§ **EXERCISE INSTRUCTIONS**
According to the blog post on the USPS financial report, what was the agency's controllable loss for the third quarter of fiscal year 2019?

§ **PROVIDED TEXT**
'''
The WasteWatcher is the staff blog of Citizens Against Government Waste (CAGW) and the Council for Citizens Against Government Waste (CCAGW). For questions, contact blog@cagw.org.


On August 9th, 2019, the United States Postal Service (USPS) released its latest financial report for the third quarter of fiscal year (FY) 2019 and, following previous patterns, the outlook is dire.  The USPS’s net loss widened from a year ago, from $1.49 billion a year ago to $2.3 billion this year, for a total loss of $5.9 billion for the year.  USPS is on pace to fulfill U.S. Postmaster General (PMG) Megan Brennan’s caution that the agency will run out of money in five years as it approaches its 13th consecutive year with a multi-billion dollar loss. 

The USPS’s lackluster fiscal quarter was notably weakened by a controllable loss for this quarter of nearly $1.08 billion, compared to a controllable loss of $889 million for the same quarter last year.  This controllable income figure, which excludes items that are “outside of management’s control,” such as its retirees’ health and pension expenses, account for the USPS’s direct costs and revenues of the services that it provides to consumers. As a result of its routine business functions alone, the USPS’s costs have increasingly exceeded revenues each year since 2017 and are expected to result in a $3.1 billion loss in 2019. This data point contradicts the rhetoric of postal executives and their allies on Capitol Hill, who have adopted the mantra that the USPS would be profitable were it not for its congressional mandate to pre-fund retiree health and pension liabilities.
'''
§ **PROVIDED INFORMATION**
'''
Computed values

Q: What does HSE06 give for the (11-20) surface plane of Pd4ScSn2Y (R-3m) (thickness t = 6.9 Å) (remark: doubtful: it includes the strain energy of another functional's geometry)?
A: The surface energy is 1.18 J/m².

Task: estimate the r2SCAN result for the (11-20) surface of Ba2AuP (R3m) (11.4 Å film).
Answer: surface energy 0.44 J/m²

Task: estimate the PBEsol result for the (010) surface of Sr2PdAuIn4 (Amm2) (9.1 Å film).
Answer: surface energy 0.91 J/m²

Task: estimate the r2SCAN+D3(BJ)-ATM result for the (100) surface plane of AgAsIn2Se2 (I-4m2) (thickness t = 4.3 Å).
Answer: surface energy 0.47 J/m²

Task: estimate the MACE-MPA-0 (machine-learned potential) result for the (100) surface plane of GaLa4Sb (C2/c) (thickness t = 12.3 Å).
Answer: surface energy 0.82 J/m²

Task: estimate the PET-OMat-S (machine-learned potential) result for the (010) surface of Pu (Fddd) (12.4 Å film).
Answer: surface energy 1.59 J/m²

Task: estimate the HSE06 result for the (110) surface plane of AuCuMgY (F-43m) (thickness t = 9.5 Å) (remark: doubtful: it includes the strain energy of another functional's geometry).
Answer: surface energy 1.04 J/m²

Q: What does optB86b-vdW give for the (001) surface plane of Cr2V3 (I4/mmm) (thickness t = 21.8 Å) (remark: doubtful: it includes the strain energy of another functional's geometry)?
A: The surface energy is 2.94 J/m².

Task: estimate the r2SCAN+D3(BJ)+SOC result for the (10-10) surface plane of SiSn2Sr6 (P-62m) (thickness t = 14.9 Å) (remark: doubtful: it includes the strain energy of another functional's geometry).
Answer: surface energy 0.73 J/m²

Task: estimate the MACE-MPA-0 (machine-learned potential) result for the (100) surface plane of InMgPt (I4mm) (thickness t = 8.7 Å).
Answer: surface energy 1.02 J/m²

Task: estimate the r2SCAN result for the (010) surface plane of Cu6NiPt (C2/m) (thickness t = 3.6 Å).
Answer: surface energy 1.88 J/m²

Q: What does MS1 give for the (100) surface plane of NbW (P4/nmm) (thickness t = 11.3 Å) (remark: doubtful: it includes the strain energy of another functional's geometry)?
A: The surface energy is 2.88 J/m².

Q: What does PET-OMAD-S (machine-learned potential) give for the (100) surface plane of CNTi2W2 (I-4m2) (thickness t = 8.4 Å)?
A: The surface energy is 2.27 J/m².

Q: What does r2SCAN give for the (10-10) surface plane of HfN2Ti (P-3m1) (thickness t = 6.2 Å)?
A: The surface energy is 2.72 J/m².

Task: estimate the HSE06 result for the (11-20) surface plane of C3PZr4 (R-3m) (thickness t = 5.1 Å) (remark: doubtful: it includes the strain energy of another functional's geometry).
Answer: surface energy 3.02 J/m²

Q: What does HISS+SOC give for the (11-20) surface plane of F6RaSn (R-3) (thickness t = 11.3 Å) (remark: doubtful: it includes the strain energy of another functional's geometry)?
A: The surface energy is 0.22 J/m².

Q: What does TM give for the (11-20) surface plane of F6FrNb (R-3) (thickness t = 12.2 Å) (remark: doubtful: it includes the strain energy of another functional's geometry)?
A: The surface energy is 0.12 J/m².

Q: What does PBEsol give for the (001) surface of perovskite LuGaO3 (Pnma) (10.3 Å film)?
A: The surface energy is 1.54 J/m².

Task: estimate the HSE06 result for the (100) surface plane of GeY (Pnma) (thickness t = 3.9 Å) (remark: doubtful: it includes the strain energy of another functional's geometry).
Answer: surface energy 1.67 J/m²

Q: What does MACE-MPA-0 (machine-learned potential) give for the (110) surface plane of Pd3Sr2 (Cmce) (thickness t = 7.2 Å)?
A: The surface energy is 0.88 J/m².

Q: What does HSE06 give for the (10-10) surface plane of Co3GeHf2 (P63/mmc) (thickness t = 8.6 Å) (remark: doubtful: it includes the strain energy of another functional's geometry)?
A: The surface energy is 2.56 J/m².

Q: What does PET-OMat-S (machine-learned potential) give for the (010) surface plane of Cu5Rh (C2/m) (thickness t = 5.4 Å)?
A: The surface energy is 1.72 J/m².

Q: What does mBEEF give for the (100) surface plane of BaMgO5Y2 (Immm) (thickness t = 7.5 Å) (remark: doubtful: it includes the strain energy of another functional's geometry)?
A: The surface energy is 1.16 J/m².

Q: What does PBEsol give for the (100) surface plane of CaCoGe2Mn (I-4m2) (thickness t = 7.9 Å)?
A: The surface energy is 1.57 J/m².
'''
'''
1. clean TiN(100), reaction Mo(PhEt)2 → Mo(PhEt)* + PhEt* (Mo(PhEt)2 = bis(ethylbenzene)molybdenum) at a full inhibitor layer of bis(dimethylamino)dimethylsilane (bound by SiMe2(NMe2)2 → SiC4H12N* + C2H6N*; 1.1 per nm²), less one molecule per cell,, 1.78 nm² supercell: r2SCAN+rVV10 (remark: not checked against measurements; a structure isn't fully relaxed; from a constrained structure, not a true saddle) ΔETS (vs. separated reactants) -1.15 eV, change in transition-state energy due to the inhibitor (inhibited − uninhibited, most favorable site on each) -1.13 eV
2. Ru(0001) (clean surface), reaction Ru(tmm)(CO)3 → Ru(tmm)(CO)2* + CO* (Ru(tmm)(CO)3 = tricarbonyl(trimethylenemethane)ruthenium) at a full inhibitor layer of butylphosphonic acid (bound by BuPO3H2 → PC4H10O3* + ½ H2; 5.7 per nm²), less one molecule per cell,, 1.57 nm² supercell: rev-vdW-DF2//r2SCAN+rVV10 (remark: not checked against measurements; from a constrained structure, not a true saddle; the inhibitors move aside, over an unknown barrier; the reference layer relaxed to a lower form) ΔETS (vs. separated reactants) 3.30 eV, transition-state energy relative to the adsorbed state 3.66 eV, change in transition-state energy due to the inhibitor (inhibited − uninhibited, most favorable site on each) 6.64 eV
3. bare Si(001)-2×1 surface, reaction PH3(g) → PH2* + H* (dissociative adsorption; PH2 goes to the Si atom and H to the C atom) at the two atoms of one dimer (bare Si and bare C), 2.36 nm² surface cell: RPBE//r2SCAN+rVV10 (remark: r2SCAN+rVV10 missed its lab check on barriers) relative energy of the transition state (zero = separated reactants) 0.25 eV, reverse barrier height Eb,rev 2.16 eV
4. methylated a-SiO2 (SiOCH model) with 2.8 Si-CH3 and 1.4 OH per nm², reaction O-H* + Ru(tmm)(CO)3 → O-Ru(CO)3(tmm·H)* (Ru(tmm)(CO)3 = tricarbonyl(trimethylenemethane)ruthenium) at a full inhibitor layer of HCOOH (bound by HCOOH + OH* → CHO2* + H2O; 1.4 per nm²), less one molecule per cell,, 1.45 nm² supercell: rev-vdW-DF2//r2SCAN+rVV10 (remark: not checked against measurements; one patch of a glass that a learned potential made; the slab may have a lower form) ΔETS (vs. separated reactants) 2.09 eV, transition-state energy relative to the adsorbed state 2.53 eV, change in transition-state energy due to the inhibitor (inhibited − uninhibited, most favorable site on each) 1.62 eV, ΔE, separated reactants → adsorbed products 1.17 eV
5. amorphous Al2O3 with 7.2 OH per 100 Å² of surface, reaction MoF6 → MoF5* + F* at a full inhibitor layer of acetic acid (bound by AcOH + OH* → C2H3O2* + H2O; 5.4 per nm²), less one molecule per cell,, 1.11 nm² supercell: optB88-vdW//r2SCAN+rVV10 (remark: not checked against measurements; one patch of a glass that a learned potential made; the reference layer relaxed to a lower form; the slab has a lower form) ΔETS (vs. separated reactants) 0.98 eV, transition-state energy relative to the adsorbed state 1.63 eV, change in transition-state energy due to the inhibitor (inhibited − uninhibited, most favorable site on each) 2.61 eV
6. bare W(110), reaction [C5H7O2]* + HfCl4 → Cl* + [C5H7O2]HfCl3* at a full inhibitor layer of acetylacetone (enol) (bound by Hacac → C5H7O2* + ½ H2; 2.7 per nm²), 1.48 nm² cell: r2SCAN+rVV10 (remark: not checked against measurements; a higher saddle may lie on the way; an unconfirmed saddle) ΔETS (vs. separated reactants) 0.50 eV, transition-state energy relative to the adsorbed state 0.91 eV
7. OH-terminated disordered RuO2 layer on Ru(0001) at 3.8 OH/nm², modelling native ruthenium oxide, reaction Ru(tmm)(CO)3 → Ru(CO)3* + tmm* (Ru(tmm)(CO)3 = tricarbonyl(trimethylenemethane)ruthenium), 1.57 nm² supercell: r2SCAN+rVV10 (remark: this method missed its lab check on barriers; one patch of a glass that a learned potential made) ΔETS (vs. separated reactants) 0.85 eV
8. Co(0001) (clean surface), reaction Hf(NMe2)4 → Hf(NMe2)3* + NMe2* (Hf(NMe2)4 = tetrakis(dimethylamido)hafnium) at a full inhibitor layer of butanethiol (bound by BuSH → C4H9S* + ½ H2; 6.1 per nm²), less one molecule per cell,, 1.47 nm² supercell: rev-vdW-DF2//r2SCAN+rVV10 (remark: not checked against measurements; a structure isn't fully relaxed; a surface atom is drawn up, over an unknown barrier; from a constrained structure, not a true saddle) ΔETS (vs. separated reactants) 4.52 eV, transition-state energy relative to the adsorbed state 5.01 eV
'''
§ **EXERCISE ANSWER**
Nearly $1.08 billion.